### DOCUMENT EXTRACT
This captures the proving work of trials quite vividly. The Lord tests our hearts in the crucible whereby the heat of His holiness melts away impurities, so that only the beauty of the cross remains. James tells us to consider this trying process a great joy, because it reveals the grace of God more vividly by approving the validity of our faith and improving the maturity of our faith.
“Count it all joy, my brothers, when you meet trials of various kinds, for you know that the testing of your faith produces steadfastness. And let steadfastness have its full effect, that you may be perfect and complete, lacking in nothing.” (Ja. 1:2-4)
Trials Produce Steadfastness
Few things frustrated me more than running out of gas while mowing the yard. I was impatient when I was young. The nearest gas station was a long walking distance to the end of the neighborhood which would set me back a good hour. On occasion, I would leave the yard half-mowed until my parents could refill the gas can. Not so with trials. They never leave a job unfinished. They always produce steadfastness.
This word “produces” is an intensified verb conveying a kind of persistent work that labor until completion. The Roman occupied world of that day would have easily identified this term as mining or farming term. They understood that miners would prevail against the rock until precious metals were excavated. Farmers would prevail against the soil until it yielded produce. The term was never used to refer to an incomplete job or a performance that was done halfway. James to say that trials always accomplish their intended goal. They are never unproductive. They always produce steadfastness.
Steadfastness is a Christian virtue. The word means to “remain under” trials. It is sometimes translated as endurance, patience, or perseverance—none of which perfectly capture it meaning. Steadfastness involves a willful submission to remain under discomfort while standing firm without grumbling. It is composed of virtues like courage (the ability to go against your fears), hope (the ability to look passed your present troubles), joy (the ability to delight in God’s sovereignty), patience (the ability to forebear until God delivers), and more. It pictures the athlete who holds up under a heavy weight developing strength that can withstand even more weight in the future. The steadfast person, to put it negatively, will not surrender to discomfort during trying times.
The testing of your faith works out perfect endurance. If your faith is a genuine faith, the trial will pump spiritual energy into its muscles. A counterfeit faith will fall under pressure because it is weak. Saving faith is a standing faith. It does not waiver. It does not coward or withdraw. It remains under the pressure of trials regardless of the pain, because it is supernaturally charged and dependent on the grace of God which courses through its spiritual veins. For my nerds: Saving faith is like the Incredible Hulk, the more you trouble it, the stronger it becomes. You’re welcome.
Steadfastness Develops Perfection
Coordinating a cleaning service with the closing and moving into a home is tricky business. Each of the moving parts depends on the timing of the other. A delay in attaining the keys means a delay in opening the door, which consequently delays everything else. Hard decisions have to be made when you arrive at the house with a fully stocked moving truck and several young men willing to work for pizza, and the cleaning crew is still inside. The temptation might be to interrupt the cleaning. When it comes to the testing of our faith, the same temptation arises. James tells us to “let steadfastness have its full effect” (Ja. 1:4).

### ACTION ITEM
The text on trials and steadfastness says that steadfastness is composed of certain virtues. List every virtue it names in that sentence, leaving out the definitions in parentheses.

### SUPPLIED RECORDS
Relaxed point defects in RuScCsC6N6 (F-43m)

Each is one defect in a periodic cell, named by the atoms that it adds and removes. Nearby atoms may have rearranged, and its site needn't be the most stable one. Unless it was free, the lattice is the bulk crystal's, which may come from another functional.

One N vacancy (C24Cs4N23Ru4Sc4, charge -3), loosely relaxed in r2SCAN:
59
Lattice="0 10.7076 0 -10.7076 0 0 0 0 10.7076" pbc="T T T"
N -5.713 2.204 0.003
C -5.462 3.349 0.009
C -3.318 5.345 0.01
N -2.144 5.339 0.016
Sc -10.667 5.359 0.016
Ru -5.32 5.358 0.003
C -10.542 8.71 0.042
Ru -10.487 10.7 0.02
N -10.678 7.534 0.057
C -5.319 5.359 2.004
C -10.559 10.683 2.003
N -10.683 5.327 2.194
Cs -2.84 8.496 2.215
N -5.692 10.704 2.179
Cs -8.145 2.271 2.347
N -5.32 5.362 3.177
N -10.701 10.674 3.178
C -5.432 10.702 3.323
C -10.676 5.336 3.365
N -8.487 0.003 5.27
Ru -5.316 0 5.348
C -5.313 1.997 5.345
N -10.694 2.169 5.347
N -5.316 7.533 5.35
C -5.313 8.705 5.349
C -7.316 10.705 5.302
N -5.312 3.17 5.362
C -10.682 3.34 5.365
Ru -10.666 5.343 5.37
C -8.663 5.343 5.372
N -7.492 5.346 5.373
N -3.137 5.345 5.361
C -1.965 5.342 5.364
Sc -5.315 5.352 5.356
C -10.681 7.345 5.364
N -10.689 8.516 5.372
Sc -10.662 10.696 5.352
C -3.315 10.703 5.375
N -2.141 10.703 5.401
C -10.685 5.354 7.374
C -5.468 10.704 7.351
N -10.521 0.002 7.535
N -5.306 5.336 7.538
Cs -2.953 2.305 8.41
Cs -8.136 8.336 8.428
N -5.72 0.003 8.497
N -10.697 5.374 8.545
C -10.446 0.005 8.714
C -5.309 5.349 8.711
N -3.042 0.037 10.643
C -8.253 0.008 10.682
Sc -6.236 0.012 10.688
C -1.861 0.028 10.662
C -10.482 1.999 10.699
N -10.578 3.177 10.694
N -8.493 5.397 10.701
C -7.322 5.379 10.706
C -5.432 7.378 10.701
N -5.675 8.525 10.693

One N vacancy (C24Cs4N23Ru4Sc4, charge +1), loosely relaxed in r2SCAN:
59
Lattice="0 10.7076 0 -10.7076 0 0 0 0 10.7076" pbc="T T T"
Ru -10.178 0.003 0.001
N -3.192 0 0.001
N -5.522 2.161 0.008
C -5.451 3.334 0.004
Ru -5.396 5.348 0.002
C -3.382 5.352 0.002
N -2.208 5.35 0.001
Sc -0.035 5.353 0
N -10.631 7.543 0.008
C -10.447 8.692 0.009
C -8.475 10.705 0.002
Sc -5.387 10.704 0.001
C -5.389 5.355 2.006
C -10.452 10.704 2.015
N -5.528 0.003 2.165
N -0.024 5.354 2.174
Cs -2.756 7.879 2.827
Cs -7.979 2.867 2.868
N -10.639 -0.001 3.165
N -5.378 5.356 3.179
C -5.453 0.001 3.338
C -0.018 5.353 3.346
N -8.572 0 5.348
N -5.37 3.176 5.35
C -0.021 7.359 5.348
N -0.029 8.532 5.346
C -7.401 0 5.351
C -3.384 0.003 5.356
N -2.21 0.003 5.358
C -5.383 2.004 5.351
N -0.032 2.171 5.361
C -0.024 3.343 5.359
Ru -0.014 5.348 5.354
C -8.718 5.356 5.356
N -7.546 5.355 5.356
Sc -5.368 5.351 5.355
N -3.192 5.352 5.352
C -2.019 5.353 5.352
N -5.374 7.528 5.358
C -5.387 8.701 5.357
Ru -5.397 10.705 5.354
Sc -0.036 10.705 5.354
C -5.455 0.002 7.37
C -0.028 5.355 7.362
N -10.623 0 7.543
N -5.366 5.351 7.531
Cs -7.978 7.838 7.839
Cs -2.752 2.825 7.88
N -0.037 5.353 8.534
N -5.528 10.706 8.544
C -10.438 0.002 8.692
C -5.379 5.352 8.703
C -2.02 0.004 10.703
C -10.439 2.016 10.698
N -10.623 3.165 10.7
N -8.571 5.356 10.705
C -7.399 5.354 10.706
C -5.45 7.366 10.704
N -5.522 8.54 10.7

One N vacancy (C24Cs4N23Ru4Sc4, charge -1, atomic moments summing to 1.1 μB), loosely relaxed in r2SCAN:
59
Lattice="0 10.7076 0 -10.7076 0 0 0 0 10.7076" pbc="T T T"
Ru -10.32 0.002 0.003
N -5.656 2.179 0.015
C -5.47 3.337 0.011
Sc -10.7 5.355 0.003
Ru -5.357 5.356 0.006
C -3.347 5.351 0.002
N -2.174 5.353 0.002
N -10.586 7.535 0.017
C -10.424 8.702 0.015
Sc -6.125 10.705 0.001
C -5.362 5.353 2.009
C -10.423 10.695 2.007
N -5.645 0.003 2.179
N -0.003 5.337 2.178
Cs -2.805 8.381 2.323
Cs -8.14 2.576 2.58
N -5.363 5.354 3.18
N -10.585 10.697 3.174
C -5.464 -0.001 3.338
C -0.004 5.348 3.35
N -0.007 2.176 5.34
N -8.529 10.704 5.349
Sc -10.7 0.001 5.355
Ru -5.358 0.002 5.355
C -5.356 2.006 5.35
N -5.356 3.178 5.351
C -0.009 3.348 5.353
N -3.182 5.35 5.353
C -2.011 5.35 5.352
C -8.703 5.352 5.356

### EXPECTED OUTPUT
- courage
- hope
- joy
- patience